The Republican leadership, the people sophisticated enough to not personally be offended by gays and people of color and feminists, but unethical enough to exploit their ignorant base's bigotry nonetheless, are losing control of their base. After three decades of fear-mongering, scapegoating, and wedge issue politicking, they're left with a seething conglomeration of intolerant bullies whose stubborn refusal to evolve ideologically is matched in astonishing obduracy only by their unjustifiable hatred.For three decades, the Republican Party deliberately, cynically, and unapologetically fanned the flames of that hatred, which served as the fuel for the base's single-minded crusade to protect their privilege and thus the rationale for voting Republican—the party who promised to "protect tradition."

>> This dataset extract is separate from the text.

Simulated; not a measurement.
{"formula": "K2MnZr2Te6", "space_group": "C2/m", "property": "magnetic ground state among collinear orders", "method": {"name": "r²SCAN+rVV10", "program": "dft", "known_error": "On insulators without a U in our tests, it told rightly whether a magnet has a net moment or is an antiferromagnet in 124 of 135, missed measured ordered moments by 0.4 μB on average, and gave an order to 9 of 22 that really have none. Its competing phases and elements may have used any of our builds. Put on one zero, their energies agreed within 0.13 meV per atom in nine of ten, but about one magnetic run in fifty ended in another state."}, "notes": ["The moments are spins alone, and a site's is that within a sphere whose radius is about 0.4 of its atom's shortest bond.", "The values with spin–orbit coupling rest on a further run, with no atom moved and the spins started along c. All the others leave it out.", "Without a U, the gap in r²SCAN+rVV10 of a compound with moments on an open d shell can be several times too narrow.", "With spin–orbit coupling a gap in r²SCAN+rVV10 is usually too narrow, so it needn't be nearer the real one than the gap without.", "The nearest spins form triangles, whose three spins can't all be opposed. So a non-collinear order, which this search leaves out, may be lower."], "caution": "Some of these results are doubtful; see the notes after them.", "structure": {"cell": {"a": 7.206, "b": 12.488, "c": 8.61, "beta": 106.3}, "sites": [["K", "4g", 0, 0.1664, 0], ["Mn", "2c", 0, 0, 0.5], ["Zr", "4h", 0, 0.332, 0.5], ["Te", "4i", 0.2706, 0, 0.2998], ["Te", "8j", 0.2351, 0.165, 0.7005]], "relaxed_in": "r²SCAN+rVV10", "starting_structure": "a calculated one from the Alexandria database"}, "values": {"magnetic_order": "antiferromagnetic", "kind_of_order_is_decided_in_this_method": true, "net_moment_μB_per_formula_unit": 0.0, "site_moments_μB": {"Mn": [4.44, -4.44]}, "with_spin_orbit": {"sizes_of_spin_moments_μB": {"Mn": 4.43}}, "without_it_on_the_same_k_points": {"sizes_of_spin_moments_μB": {"Mn": 4.44}}, "list_of_orders": [{"order": "the ground state's order (spins opposed in 2/3 of the Mn–Mn pairs at 7.21 Å and all at 8.61 Å)", "energy_meV_per_magnetic_atom": -4.5}, {"order": "spins opposed in 2/3 of the Mn–Mn pairs at 7.21 Å and none at 8.61 Å", "energy_meV_per_magnetic_atom": -4.4}, {"order": "spins opposed in none of the Mn–Mn pairs at 7.21 Å and all at 8.61 Å", "energy_meV_per_magnetic_atom": 0.0}, {"order": "parallel spins", "energy_meV_per_magnetic_atom": 0}]}, "ground_state": {"method": "r²SCAN+rVV10", "program": "dft", "energy_above_hull_meV_per_atom": 26}, "notes_on_the_results": {"notes": ["By their coarse meshes of k-points, the list's energies can be several meV off.", "Spins are opposed in 2/3 of the Mn–Mn pairs at 7.21 Å and in all at 8.61 Å. The spins form alternating (1 1 −1) layers, 5.6 Å apart. With its spins parallel, the net moment is 5.00 μB per formula unit, which counts the spin outside the spheres too.", "This is the lowest state found from six collinear starts. The list's distances and energies, per Mn, are from rougher runs with fewer k-points, on the structure relaxed from parallel spins. With the full k-points, and relaxed only where that promised a gain, this state lies 3.4 meV per Mn below parallel spins. Relaxing this order promised next to no gain, so its structure is the one to which the parallel start relaxed.", "The ground state's band edges weren't searched for again with spin–orbit coupling, so its gap with that may be too wide."]}}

"Tradition" is the kind of word that appeals to people for whom the world is changing more rapidly than they can comfortably adjust, who are too busy to or socially discouraged from reading or thinking about things too much, who have heard some things about how feminism is responsible for the breakdown in the family and gays want to redefine marriage and immigrants are taking all the good jobs. "Tradition" is a word that plays well with people who can't be bothered to examine anything too closely, or were never taught how to properly think, how to analyze and assess information in a way that teases out the truth.
And it's an even better word for speaking to the unabashed bigots of the base, obliquely reassuring them that they're right to hate women and gays and brown people, those three separate monolithic groups of faceless enemies, and implicitly promising them they'll be protected from the onslaught of the radical hordes. America's great tradition of conferring undeserved privilege on you won't fail. Not on our watch.
That has been the sacred covenant between the Republican Party and its straight, white, patriarchal, Christian supremacist base for a generation: Vote for us, and we'll protect you.